12. Molding an Casting

For this week assigment, we are creating our own molds out of 3D pieces to cast them into a different material.

For information about different processes and materials on casting, check the Molding and Casting Fab Ibero Puebla´s Page

Since I clearly don´t have any imagination left, we are doing (you guessed it) another fighter plane. In reality, I was browising through Thingiverse to find something I would like to cast, and nothing really caught my eye until I found this:

It´s a neat 2 part cast that fit joins to create a cool mini F16 jet.

So first I wanted to 3D print the piece directly to see if there were any modifications or considerations when doing my mold. Turns out it was a perfect fit

So the next step, I designed the countermold to house the silicon mold itself, I did it on Fusion360 by just compacting the pieces as close as possible and adding walls around them

Now, we were advised not to do our countermold in convencional PLA 3D printers since the idea of the cast is to have a smooth finish, and filament 3D printing always leaves an uneven finish on your piece even if you print it in high quality. So our other alternatives were either resin printing or CNC machining it with a drillbit.

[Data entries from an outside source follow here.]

Predictions of a model fitted to DFT for known or invented materials (not simulated directly).

ML-r2SCAN run on Au5NbIr6 (Immm, No. 71) finished: interband ε2 (1.5 eV) = 39.9
ML-r2SCAN run on CaRh5P3 (P4/nmm, No. 129) finished: interband ε2 (1.5 eV) = 28.7
ML-r2SCAN run on Ba2Pt3Al2 (C2/m, No. 12) finished: interband ε2 (1.5 eV) = 17.3
ML-r2SCAN run on Y12Cu6Ga (Im-3, No. 204) finished: interband ε2 (1.5 eV) = 23.7
ML-r2SCAN run on Mg2TiIn4 (I4/mmm, No. 139) finished: interband ε2 (1.5 eV) = 28.4
ML-r2SCAN run on Sc3MgCu2 (R3m, No. 160) finished: interband ε2 (1.5 eV) = 14.2
ML-r2SCAN run on YPtIn6 (C2, No. 5) finished: interband ε2 (1.5 eV) = 40.1
ML-r2SCAN run on Sn5NbIr6 (P-3, No. 147) finished: interband ε2 (1.5 eV) = 24.8
ML-r2SCAN run on ZnGa4Sn (P6/mmm, No. 191) finished: interband ε2 (1.5 eV) = 43.6
ML-r2SCAN run on CdPd3Se4 (Pm-3n) finished: interband ε2 (1.5 eV) = 19.0
ML-r2SCAN run on Ca4Mg3Cu2 (C2/m, No. 12) finished: interband ε2 (1.5 eV) = 12.0
ML-r2SCAN run on LaCo2 (Cmcm, No. 63) finished: interband ε2 (1.5 eV) = 30.3
ML-r2SCAN run on Mg2TiRh2 (Cmmm, No. 65) finished: interband ε2 (1.5 eV) = 27.6
ML-r2SCAN run on Sr2LaAu (P4mm) finished: interband ε2 (1.5 eV) = 18.6
ML-r2SCAN run on Y2MgZn4Sn3 (P-4m2, No. 115) finished: interband ε2 (1.5 eV) = 30.4
ML-r2SCAN run on ZrMnAl2 (Cmcm, No. 63) finished: interband ε2 (1.5 eV) = 28.2
ML-r2SCAN run on VCo2Pt (P4/mmm, No. 123) finished: interband ε2 (1.5 eV) = 55.7
ML-r2SCAN run on HfV5C6 (C2/m, No. 12) finished: interband ε2 (1.5 eV) = 17.4
ML-r2SCAN run on Ba14Sr21Ca3La2 (I2_12_12_1, No. 24) finished: interband ε2 (1.5 eV) = 14.2
ML-r2SCAN run on GeAgAu6 (P4/mmm) finished: interband ε2 (1.5 eV) = 21.5
ML-r2SCAN run on Mn2Li3 (I4/mmm, No. 139) finished: interband ε2 (1.5 eV) = 15.3
ML-r2SCAN run on NbSrSb2 (P4/nmm, No. 129) finished: interband ε2 (1.5 eV) = 12.1
ML-r2SCAN run on Zr6PtC (P31m) finished: interband ε2 (1.5 eV) = 27.5
ML-r2SCAN run on Pd5Zn2Sb (Fmm2, No. 42) finished: interband ε2 (1.5 eV) = 23.9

# Learned estimates of DFT results for real and hypothetical materials

ML-r2SCAN+rVV10 with HSE06 band edges run on AlPSe2S2 in C2, selenium-site vacancy (V_Se) (remark: further charges may be stable) finished: E(0/-1) - E_VBM = 2.20 eV
ML-r2SCAN with HSE06 band edges run on CuBSeS in Cc, I on Se's site (remark: further charges may be stable) finished: E(0/-1) - E_VBM = 1.93 eV
ML-DD-RSH-CAM run on Ca4LaO10B3 in Cm, lithium atom occupying a calcium lattice site (Li_Ca) (remark: further charges may be stable) finished: E(0/-1) - E_VBM = 2.26 eV
ML-DD-RSH-CAM run on NdK3P2S8 in P-4m2, antisite potassium on the phosphorus sublattice (K_P) (remark: further charges may be stable; 4f levels left out) finished: E(0/-1) - E_VBM = 1.84 eV
ML-r2SCAN+rVV10 with HSE06 band edges run on PNF2 in Cmc2_1, carbon atom occupying a fluorine lattice site (C_F) (remark: further charges may be stable) finished: E(0/-1) - E_VBM = 3.49 eV
ML-HSE06 hybrid DFT run on ordered ZnSe0.75S0.25 in P-43m, lithium atom occupying a zinc lattice site (Li_Zn) (remark: further charges may be stable) finished: E(0/-1) - E_VBM = 0.10 eV
ML-HSE06 hybrid DFT run on Pb2Hf3O8 in C2/m, Nb on Hf's site (remark: further charges may be stable) finished: E(0/-1) - E_VBM = 3.09 eV
ML-DD-RSH-CAM run on BaAsSe3 in P2_1/c, iodine atom occupying a selenium lattice site (I_Se) (remark: further charges may be stable) finished: E(0/-1) - E_VBM = 1.73 eV
ML-DD-RSH-CAM run on Cr5CsS8 in C2/m, sulfur-site vacancy (V_S) (remark: further charges may be stable) finished: E(0/-1) - E_VBM = 1.94 eV
ML-r2SCAN+rVV10 with HSE06 band edges run on ordered SiSe1.5S0.5 in Cm, antimony atom occupying a selenium lattice site (Sb_Se) (remark: further charges may be stable) finished: E(0/-1) - E_VBM = 1.97 eV
ML-r2SCAN with HSE06 band edges run on Ca2PF in Fd-3m, interstitial F (remark: further charges may be stable) finished: E(0/-1) - E_VBM = 0.53 eV
ML-r2SCAN+rVV10 with HSE06 band edges run on AuKSe in Cmcm, arsenic atom occupying a selenium lattice site (As_Se) (remark: further charges may be stable) finished: E(0/-1) - E_VBM = 1.43 eV
ML-r2SCAN with HSE06 band edges run on Bi2ErO4Cl in P4/mmm, carbon atom occupying a bismuth lattice site (C_Bi) (remark: further charges may be stable; 4f levels left out) finished: E(0/-1) - E_VBM = 1.87 eV
ML-r2SCAN with HSE06 band edges run on BeZn3O4 in I-42m, antisite oxygen on the zinc sublattice (O_Zn) (remark: further charges may be stable) finished: E(0/-1) - E_VBM = 2.19 eV
ML-r2SCAN with HSE06 band edges run on Sc2Si2O7 in P-1, phosphorus atom occupying a silicon lattice site (P_Si) (remark: further charges may be stable) finished: E(0/-1) - E_VBM = 5.51 eV
ML-HSE06 hybrid DFT run on SiP in Cmc21, O on P's site (remark: further charges may be stable) finished: E(0/-1) - E_VBM = 0.90 eV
| Formula | Space group | Case | Method | Remark | Result |
|---|---|---|---|---|---|
| NH4NaBeF4 | Pna21, orthorhombic | - | ML-r²SCAN | - | largest longitudinal g 178 mV m/N |
| Ti2VW2 | R-3m | - | ML-r²SCAN | - | interband ε2 (1.25 eV) 33.3 |
| Ca4Mn10Tl3Bi3O34 | P1, triclinic | - | ML-r²SCAN | - | mean field temperature 187 K |
| Cu(NO3)2 | P-1 | - | ML-r2SCAN+rVV10 | - | vibrational free energy (50 K) 106.5 meV/atom |
| Sr7Pd3 | Pnma, orthorhombic | - | ML-r²SCAN | - | density 4.29 g/cm³ |
| ScAl3N4 (010) [wurtzite (11-20)] contacted by V5Si3 (110) | - | - | ML-r2SCAN+rVV10 with HSE06 band edges | this method failed a lab check | hole barrier 3.14 eV |
| fergusonite-type SmTaO4 | - | - | ML-r²SCAN | - | longitudinal sound speed 5.40 km/s |
| Se2RhPt3Ga4 | P-4m2, tetragonal | - | ML-r²SCAN | - | interband ε2 (0.75 eV) 27.9 |
| Mg3Ta6O11 | P-3m1, trigonal | - | ML-r²SCAN | - | electron polaron binding 86 meV |
| NbFeCoGa | P-31c | - | ML-r²SCAN | - | elastic constant (C44) 106.5 GPa |
| rhombohedral ordered Hg0.5Cd0.5Se0.5S0.5 | R3m | mercury-site scandium | ML-HSE | further charges may be stable | transition level below conduction band (0/-1) 0.01 eV |
| SrSc5Zn4 | P4/mmm, tetragonal | - | ML-r²SCAN | - | mean sound speed 3.21 km/s |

The issues with the resin printer was, basically, there were no resin left in the lab since everyone printed their countermold this way. And I was also seeing mixed results with the drilling method since the pieces weren´t always as smooth as desired, and most drillbits even broke during the process. So the alternative we came up in the Lab was printing it with regular PLA filament and sanding down the roughness of the printed piece to achieve a smooth finish (or as smooth as possible).

I also tried focusing on having as smooth of a 3D prints as possible. I lowered the printing speed from 200 mm/s to 50 mm/s. Increased the nozzle temperature to 115°, and set the infill percentage to 30%. All this in the effort of having as little roughness as possible.

The countermold came out very decent, at least enough to let us do the cast without major defects. So I did in fact spend a considerable amount of minutes and sweat getting the countermold as smooth as posible...

To create the silicon mixture, we used 157 grams of silicon and 15 grams of a catalyzer, as we were advised by a professor to do a 85% to 90% silicon and 10% to 15% catalyzer mixture by weight. Also, this is way to much silicon for one countermold, since some other classmates wanted to do their silicon countermold aswell, we decided to do a single big batch.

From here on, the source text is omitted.